* **WHAT IS EXPECTED**
Among the lines below, copy exactly those from the one with "Task: estimate the DFT-r2SCAN result for FeNa₂NiO₄" through the one with "Q: What does DFT-r2SCAN give for yttrium", counting both ends.

Saved entries
┄┄┄┄┄┄┄┄┄┄┄┄┄┄┄┄┄┄┄┄

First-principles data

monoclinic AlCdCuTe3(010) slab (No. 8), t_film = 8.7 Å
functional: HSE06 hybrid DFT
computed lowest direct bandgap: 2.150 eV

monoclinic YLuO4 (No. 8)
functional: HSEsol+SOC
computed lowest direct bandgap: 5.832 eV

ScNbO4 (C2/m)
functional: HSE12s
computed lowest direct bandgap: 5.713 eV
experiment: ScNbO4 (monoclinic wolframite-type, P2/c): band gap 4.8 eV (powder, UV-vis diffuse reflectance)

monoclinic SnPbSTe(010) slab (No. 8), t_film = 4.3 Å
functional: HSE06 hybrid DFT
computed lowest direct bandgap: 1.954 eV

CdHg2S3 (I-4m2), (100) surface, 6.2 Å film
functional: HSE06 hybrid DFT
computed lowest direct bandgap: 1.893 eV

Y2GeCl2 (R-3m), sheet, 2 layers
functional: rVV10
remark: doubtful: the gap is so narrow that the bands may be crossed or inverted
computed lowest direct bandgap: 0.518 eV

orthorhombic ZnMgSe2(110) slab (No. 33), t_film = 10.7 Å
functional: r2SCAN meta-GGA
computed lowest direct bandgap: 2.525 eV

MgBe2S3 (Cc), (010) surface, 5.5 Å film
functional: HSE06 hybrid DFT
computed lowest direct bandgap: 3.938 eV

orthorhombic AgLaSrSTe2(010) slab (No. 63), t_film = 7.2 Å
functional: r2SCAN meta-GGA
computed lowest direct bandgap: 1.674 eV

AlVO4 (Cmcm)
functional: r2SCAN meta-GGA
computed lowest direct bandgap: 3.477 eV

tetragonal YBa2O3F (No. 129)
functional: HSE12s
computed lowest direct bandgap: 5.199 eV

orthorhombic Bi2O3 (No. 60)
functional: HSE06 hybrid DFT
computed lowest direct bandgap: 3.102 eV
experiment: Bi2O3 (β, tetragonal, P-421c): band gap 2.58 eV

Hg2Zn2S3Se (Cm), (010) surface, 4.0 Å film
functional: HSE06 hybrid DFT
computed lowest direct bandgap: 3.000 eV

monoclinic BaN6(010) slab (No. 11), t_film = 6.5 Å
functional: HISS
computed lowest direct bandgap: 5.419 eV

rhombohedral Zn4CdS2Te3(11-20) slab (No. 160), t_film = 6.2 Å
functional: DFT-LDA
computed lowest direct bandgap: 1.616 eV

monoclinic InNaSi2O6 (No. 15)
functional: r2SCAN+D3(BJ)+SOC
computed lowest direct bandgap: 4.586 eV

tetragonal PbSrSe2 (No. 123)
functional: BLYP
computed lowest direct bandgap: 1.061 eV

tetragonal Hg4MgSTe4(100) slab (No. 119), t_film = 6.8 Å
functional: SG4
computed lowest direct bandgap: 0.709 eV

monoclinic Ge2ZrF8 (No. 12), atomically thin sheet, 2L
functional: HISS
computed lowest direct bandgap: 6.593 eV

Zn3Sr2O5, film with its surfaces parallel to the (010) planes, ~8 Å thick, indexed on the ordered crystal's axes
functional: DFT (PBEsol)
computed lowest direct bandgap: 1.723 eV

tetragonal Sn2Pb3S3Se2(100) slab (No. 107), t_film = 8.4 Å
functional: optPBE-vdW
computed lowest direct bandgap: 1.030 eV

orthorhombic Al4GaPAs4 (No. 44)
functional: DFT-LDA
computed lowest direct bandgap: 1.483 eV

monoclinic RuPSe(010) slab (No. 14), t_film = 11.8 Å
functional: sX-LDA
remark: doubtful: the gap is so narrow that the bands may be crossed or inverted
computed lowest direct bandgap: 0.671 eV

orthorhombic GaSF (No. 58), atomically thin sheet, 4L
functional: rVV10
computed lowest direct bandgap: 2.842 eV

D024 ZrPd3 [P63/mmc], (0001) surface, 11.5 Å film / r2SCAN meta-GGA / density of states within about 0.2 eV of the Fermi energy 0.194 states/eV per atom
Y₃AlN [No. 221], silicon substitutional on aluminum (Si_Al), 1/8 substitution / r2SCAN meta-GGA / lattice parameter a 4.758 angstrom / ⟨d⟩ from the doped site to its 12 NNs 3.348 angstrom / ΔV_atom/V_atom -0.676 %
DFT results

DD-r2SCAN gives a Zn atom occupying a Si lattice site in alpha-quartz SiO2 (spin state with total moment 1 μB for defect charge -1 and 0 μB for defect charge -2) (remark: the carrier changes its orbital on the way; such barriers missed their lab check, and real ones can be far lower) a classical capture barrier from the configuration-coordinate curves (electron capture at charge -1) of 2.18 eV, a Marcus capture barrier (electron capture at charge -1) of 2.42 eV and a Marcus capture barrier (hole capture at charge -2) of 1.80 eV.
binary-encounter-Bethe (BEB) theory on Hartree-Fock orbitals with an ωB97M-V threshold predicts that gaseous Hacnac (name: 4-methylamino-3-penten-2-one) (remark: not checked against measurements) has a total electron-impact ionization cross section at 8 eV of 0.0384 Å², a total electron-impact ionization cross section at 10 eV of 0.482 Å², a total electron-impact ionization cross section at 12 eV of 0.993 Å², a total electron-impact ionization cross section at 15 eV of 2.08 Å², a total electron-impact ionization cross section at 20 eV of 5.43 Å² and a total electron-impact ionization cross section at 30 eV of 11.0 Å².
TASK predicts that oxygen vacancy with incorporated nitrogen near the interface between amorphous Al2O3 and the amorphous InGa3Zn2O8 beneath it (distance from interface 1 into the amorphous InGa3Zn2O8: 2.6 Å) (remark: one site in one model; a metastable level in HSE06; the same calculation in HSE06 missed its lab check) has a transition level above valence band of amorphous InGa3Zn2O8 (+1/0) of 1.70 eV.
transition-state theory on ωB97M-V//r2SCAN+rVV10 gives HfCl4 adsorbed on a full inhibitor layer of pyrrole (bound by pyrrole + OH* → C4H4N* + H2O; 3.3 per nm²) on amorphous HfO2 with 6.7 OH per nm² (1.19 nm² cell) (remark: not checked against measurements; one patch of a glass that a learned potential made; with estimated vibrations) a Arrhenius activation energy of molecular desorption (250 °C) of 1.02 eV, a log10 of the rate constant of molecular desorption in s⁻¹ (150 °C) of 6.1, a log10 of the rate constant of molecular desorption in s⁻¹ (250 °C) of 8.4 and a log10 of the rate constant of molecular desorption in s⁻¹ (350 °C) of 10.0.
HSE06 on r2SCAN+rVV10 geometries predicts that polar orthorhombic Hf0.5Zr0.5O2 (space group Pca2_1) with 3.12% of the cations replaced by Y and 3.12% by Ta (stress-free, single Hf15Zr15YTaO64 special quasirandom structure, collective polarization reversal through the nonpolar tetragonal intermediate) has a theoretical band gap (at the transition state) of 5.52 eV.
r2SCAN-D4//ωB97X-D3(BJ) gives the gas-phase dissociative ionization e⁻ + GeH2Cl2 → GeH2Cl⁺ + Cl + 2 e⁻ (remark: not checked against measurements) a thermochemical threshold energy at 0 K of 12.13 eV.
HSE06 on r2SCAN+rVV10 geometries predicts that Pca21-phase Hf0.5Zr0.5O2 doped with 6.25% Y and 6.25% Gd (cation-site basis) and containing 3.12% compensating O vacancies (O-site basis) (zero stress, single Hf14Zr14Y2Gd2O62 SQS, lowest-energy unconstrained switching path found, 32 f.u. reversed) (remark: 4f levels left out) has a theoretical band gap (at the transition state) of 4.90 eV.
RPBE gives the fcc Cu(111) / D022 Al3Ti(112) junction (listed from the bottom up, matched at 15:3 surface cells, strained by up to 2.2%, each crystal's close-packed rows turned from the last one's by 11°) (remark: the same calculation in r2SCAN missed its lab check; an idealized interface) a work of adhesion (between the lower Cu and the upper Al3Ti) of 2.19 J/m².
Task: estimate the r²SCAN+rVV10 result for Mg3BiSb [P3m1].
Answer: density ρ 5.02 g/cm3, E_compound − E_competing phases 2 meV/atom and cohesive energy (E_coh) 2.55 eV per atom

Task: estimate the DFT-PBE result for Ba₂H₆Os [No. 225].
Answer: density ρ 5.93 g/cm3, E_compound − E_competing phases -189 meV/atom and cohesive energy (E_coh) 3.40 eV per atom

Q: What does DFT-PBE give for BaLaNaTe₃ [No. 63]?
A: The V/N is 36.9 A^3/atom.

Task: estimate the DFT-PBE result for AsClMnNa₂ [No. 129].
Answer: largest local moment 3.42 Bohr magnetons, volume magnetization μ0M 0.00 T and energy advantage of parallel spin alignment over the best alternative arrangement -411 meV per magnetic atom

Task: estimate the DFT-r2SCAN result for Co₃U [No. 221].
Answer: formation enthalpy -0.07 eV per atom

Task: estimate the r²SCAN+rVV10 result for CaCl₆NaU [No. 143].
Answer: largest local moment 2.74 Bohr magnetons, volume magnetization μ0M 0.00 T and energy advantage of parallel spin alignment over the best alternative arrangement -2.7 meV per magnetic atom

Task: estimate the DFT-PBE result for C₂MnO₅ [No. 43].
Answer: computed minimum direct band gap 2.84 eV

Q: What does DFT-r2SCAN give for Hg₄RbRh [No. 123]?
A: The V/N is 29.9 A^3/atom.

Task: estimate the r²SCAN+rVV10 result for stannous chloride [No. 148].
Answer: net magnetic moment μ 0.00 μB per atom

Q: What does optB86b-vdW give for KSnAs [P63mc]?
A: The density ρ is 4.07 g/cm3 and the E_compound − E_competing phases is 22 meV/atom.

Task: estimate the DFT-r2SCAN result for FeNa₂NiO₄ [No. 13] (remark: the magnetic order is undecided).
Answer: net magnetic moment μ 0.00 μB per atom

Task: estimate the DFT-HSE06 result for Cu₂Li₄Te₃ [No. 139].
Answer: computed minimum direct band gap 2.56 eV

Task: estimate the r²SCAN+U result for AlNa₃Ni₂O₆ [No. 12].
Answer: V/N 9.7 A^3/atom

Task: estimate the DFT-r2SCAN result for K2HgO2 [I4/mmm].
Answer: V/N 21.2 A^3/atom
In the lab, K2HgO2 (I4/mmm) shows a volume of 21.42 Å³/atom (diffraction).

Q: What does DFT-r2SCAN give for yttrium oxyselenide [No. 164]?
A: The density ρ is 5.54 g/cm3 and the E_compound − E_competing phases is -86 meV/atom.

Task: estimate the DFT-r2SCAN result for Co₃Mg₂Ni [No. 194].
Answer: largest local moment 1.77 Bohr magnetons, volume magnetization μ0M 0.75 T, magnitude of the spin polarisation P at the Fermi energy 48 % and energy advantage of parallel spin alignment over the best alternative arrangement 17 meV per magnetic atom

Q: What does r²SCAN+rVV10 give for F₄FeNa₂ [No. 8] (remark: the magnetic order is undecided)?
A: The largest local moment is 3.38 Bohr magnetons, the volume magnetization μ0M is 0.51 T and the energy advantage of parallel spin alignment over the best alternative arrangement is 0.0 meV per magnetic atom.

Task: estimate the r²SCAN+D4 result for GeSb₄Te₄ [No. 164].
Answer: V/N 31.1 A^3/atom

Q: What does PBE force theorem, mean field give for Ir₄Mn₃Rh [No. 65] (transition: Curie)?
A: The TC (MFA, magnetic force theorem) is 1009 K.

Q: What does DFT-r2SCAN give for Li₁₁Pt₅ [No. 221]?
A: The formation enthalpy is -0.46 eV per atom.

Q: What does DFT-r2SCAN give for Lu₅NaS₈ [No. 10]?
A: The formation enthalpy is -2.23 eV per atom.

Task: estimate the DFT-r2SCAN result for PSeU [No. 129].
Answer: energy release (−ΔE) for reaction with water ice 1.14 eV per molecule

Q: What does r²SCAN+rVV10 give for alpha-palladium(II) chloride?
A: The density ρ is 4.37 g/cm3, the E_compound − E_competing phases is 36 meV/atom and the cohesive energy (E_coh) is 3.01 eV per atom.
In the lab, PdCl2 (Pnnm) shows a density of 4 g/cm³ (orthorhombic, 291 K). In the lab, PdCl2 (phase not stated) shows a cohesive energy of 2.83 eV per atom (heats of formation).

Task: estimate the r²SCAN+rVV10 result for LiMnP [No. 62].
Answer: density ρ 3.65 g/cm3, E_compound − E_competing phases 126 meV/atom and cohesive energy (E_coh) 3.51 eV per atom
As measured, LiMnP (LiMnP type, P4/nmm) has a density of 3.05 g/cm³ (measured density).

┄┄┄┄┄┄┄┄┄┄┄┄┄┄┄┄┄┄┄┄

* **OUTPUT**
Task: estimate the DFT-r2SCAN result for FeNa₂NiO₄ [No. 13] (remark: the magnetic order is undecided).
Answer: net magnetic moment μ 0.00 μB per atom

Task: estimate the DFT-HSE06 result for Cu₂Li₄Te₃ [No. 139].
Answer: computed minimum direct band gap 2.56 eV

Task: estimate the r²SCAN+U result for AlNa₃Ni₂O₆ [No. 12].
Answer: V/N 9.7 A^3/atom

Task: estimate the DFT-r2SCAN result for K2HgO2 [I4/mmm].
Answer: V/N 21.2 A^3/atom
In the lab, K2HgO2 (I4/mmm) shows a volume of 21.42 Å³/atom (diffraction).

Q: What does DFT-r2SCAN give for yttrium oxyselenide [No. 164]?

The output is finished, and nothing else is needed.